What looks like abstract art is just what is left of an old tree.  The rest of it has rotted away.

The base of a fallen Red Cedar.  The base is nearly 30 feet across.  The trail  zigs around  it here.

There were a few places along the East Fork of the Quinault that looked almost manicured.; like walking in  a county park.

One of a small stand of big old Red Cedar's.  This one appears to have a diameter of 8-10 feet.

If you look closely you will see an elk print with a deer print on top of it.

If you blow this picture up, you will be amazed at the number and types of bugs pollinating this Cow Parsnip.  They were just swarming over it.
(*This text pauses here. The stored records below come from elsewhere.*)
formula; symmetry; case; functional; remark; surface energy [J/m2]
La4SbSe2S(110); Imma; thickness t = 15.2 Å; GGA-PBEsol; -; 0.56
Rb2PdF3Br(110); Amm2; thickness t = 9.0 Å; r2SCAN+rVV10; doubtful: it includes the strain energy of another functional's geometry; 0.36
Fr3As(0001); P63/mmc; thickness t = 22.7 Å; HSE; doubtful: it includes the strain energy of another functional's geometry; 0.13
ZrPd2Sb(10-10); P63/mmc; thickness t = 3.8 Å; BEEF-vdW; doubtful: it includes the strain energy of another functional's geometry; 1.42
ordered Sr0.25Ca0.75Cu(11-20); P3m1; thickness t = 10.4 Å; GGA-PBEsol; -; 0.81
VPt3(0001); P63/mmc; thickness t = 4.5 Å; GGA-PBEsol; -; 1.91
VFeGa(110); I4mm; thickness t = 14.1 Å; r²SCAN; -; 1.93
Hf4MoGe3(101); I4/mcm; thickness t = 11.7 Å; HSE; doubtful: it includes the strain energy of another functional's geometry; 1.97
Ag3ZnIn8; Pm-3m; (111) surface, 11.3 Å film; r²SCAN; -; 0.59
NbCrN(110); P4/nmm; thickness t = 8.5 Å; HSE; doubtful: it includes the strain energy of another functional's geometry; 2.28
BaCu2Sb2; P4/nmm; (100) surface, 9.3 Å film; PET-MAD-S 1.6 (machine-learned potential); -; 0.66
RuPt; P4/mmm; (110) surface, 11.4 Å film; r2SCAN+rVV10; doubtful: it includes the strain energy of another functional's geometry; 3.00
SrY4Rh5; P4/mmm; (110) surface, 7.2 Å film; GGA-PBEsol; -; 1.34
Pd6CuGa5(001); P2/m; thickness t = 18.4 Å; r²SCAN; -; 1.00
ZnTa2O6; P42/mnm; (001) surface, 9.2 Å film; HSE; -; 1.80
Ag2CuSnTe4(100); I-42m; thickness t = 9.2 Å; DFT-LDA; doubtful: it includes the strain energy of another functional's geometry; 0.61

diopside (calcium magnesium metasilicate) [C2/c, No. 15] by r2SCAN0, Reuss's bound, as under hydrostatic pressure → incompressibility 117 GPa; vs lab value: bulk modulus 114.6 GPa (Brillouin scattering)
rocksalt magnesium sulfide by r2SCAN → incompressibility 81 GPa; vs lab value: bulk modulus 78.9 GPa (powder, high-pressure equation of state)
cubic barium fluoride [Fm-3m, No. 225] by rVV10 → incompressibility 62 GPa; vs lab value: bulk modulus 57 GPa
scheelite-type barium tungstate by r2SCAN+D3 → incompressibility 66 GPa; vs lab value: bulk modulus 57 GPa
huntite-type YAB by revPBE+D3, Reuss's bound, as under hydrostatic pressure → incompressibility 185 GPa
hauerite (MnS2) [Pa-3] by revPBE → incompressibility 49 GPa; vs lab value: bulk modulus 76 GPa (hauerite, static compression)
hausmannite (manganese(II,III) oxide) by r2SCAN, under hydrostatic pressure → incompressibility 138 GPa; vs lab value: bulk modulus 134 GPa (tetragonal spinel, powder, high-pressure XRD)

Looking back up the gorge under the Pony Bridge.  The bridge is hard to see here, but it is at the center and toward the top of the picture.

The Dosewallips trail end is just over 34 miles away.  It appears like the road above the washout is now considered a part of the Dosewallips trail.

All in all a very good trip, although I did fight with a pulled calf muscle for the last day and a quarter.  Backcountry Navigator worked well until I changed the battery on the phone to start the third day; it was lost after that.  Fortunately I didn't need it for navigating the trail out of the Valley.  SPOT tracked along OK, although the heavier tree cover down low blocks it a lot.  Going stoveless is getting easier, finding a better variety for dinner.  All of the rest of the gear seems to be working pretty well so I think I am about ready for a much longer trip.

If you are looking to head out over Anderson Pass it should be easily doable now, so long as you can handle the navigation issues.  I made it with trail runners, micro-spikes and trekking poles.